Hi John,
Just printing the result gives a good indication where the problem lies:
frm %% rowwise() %% do(MM=max(as.numeric(.)))
Source: local data frame [6 x 1]
Groups: by row
MM
1 dbl[1]
2 dbl[1]
3 dbl[1]
4 dbl[1]
5 dbl[1]
6 dbl[1]
do() is designed to produce scalars (e.g. a linear model), not
vectors, so it doesn't join the results back into a single vector. You
can either fix this yourself with unlist(), or use tidyr::unnest()
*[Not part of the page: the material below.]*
Comparing methods with experiment: density

NaFeO2 (Pna21). Calculations give 3.38 g/cm³ with HSE, 3.38 g/cm³ with PBE0 and 3.42 g/cm³ with r²SCAN. Experiment gives 3.36 g/cm³ (β, orthorhombic, calculated from X-ray cell).

thiogallate-type Hg2GeSe4. Calculations give 6.64 g/cm³ with GGA-PBE and 6.84 g/cm³ with HSE. In the lab it is 7.223 g/cm³ (low-temperature tetragonal, 298 K, calculated from lattice parameters, X-ray).

monoclinic MoO2. Calculations give 6.53 g/cm³ with GGA-PBEsol, 6.51 g/cm³ with r2SCAN+rVV10 and 6.47 g/cm³ with r2SCANh. In the lab it is 6.4 g/cm³ (283 K), 6.47 g/cm³ (distorted rutile) and 6.44 g/cm³ (monoclinic).

MnAl2O4 spinel (Fd-3m). Calculations give 4.19 g/cm³ with GGA-PBEsol, 4.072 g/cm³ with GGA-PBE and 4.18 g/cm³ with HSE. In the lab it is 4.03 g/cm³ (galaxite).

which will also handle vectors with length 1.
Hadley
On Mon, Feb 23, 2015 at 2:54 PM, John Posner john.pos...@mjbiostat.com wrote:
I'm using the dplyr package to perform one-row-at-a-time processing of a data
frame:
rnd6 = function() sample(1:300, 6)
frm = data.frame(AA=rnd6(), BB=rnd6(), CC=rnd6())
frm
AA BB CC
1 123 50 45
2 12 30 231
3 127 147 100
4 133 32 129
5 66 235 71
6 38 264 261
The interface is nice and straightforward:
library(dplyr)
dplyr_result = frm %% rowwise() %% do(MM=max(as.numeric(.)))
I've gotten used to the fact that dplyr_result is not a good old vanilla
data frame. The as.data.frame() function *seems* to do the trick:
dplyr_result_2 = as.data.frame(dplyr_result)
dplyr_result_2
MM
1 123
2 231
3 147
4 133
5 235
6 264
... but there's trouble ahead:
mean(dplyr_result_2$MM)
[1] NA
Warning message:
In mean.default(dplyr_result_2$MM) :
argument is not numeric or logical: returning NA
I need to enlist unlist() to get me to my destination:
mean(unlist(dplyr_result_2$MM))
[1] 188.8333
[NOTE: dplyr's as_data_frame() function does a better job than
as.data.frame() of indicating that I was headed for trouble. ]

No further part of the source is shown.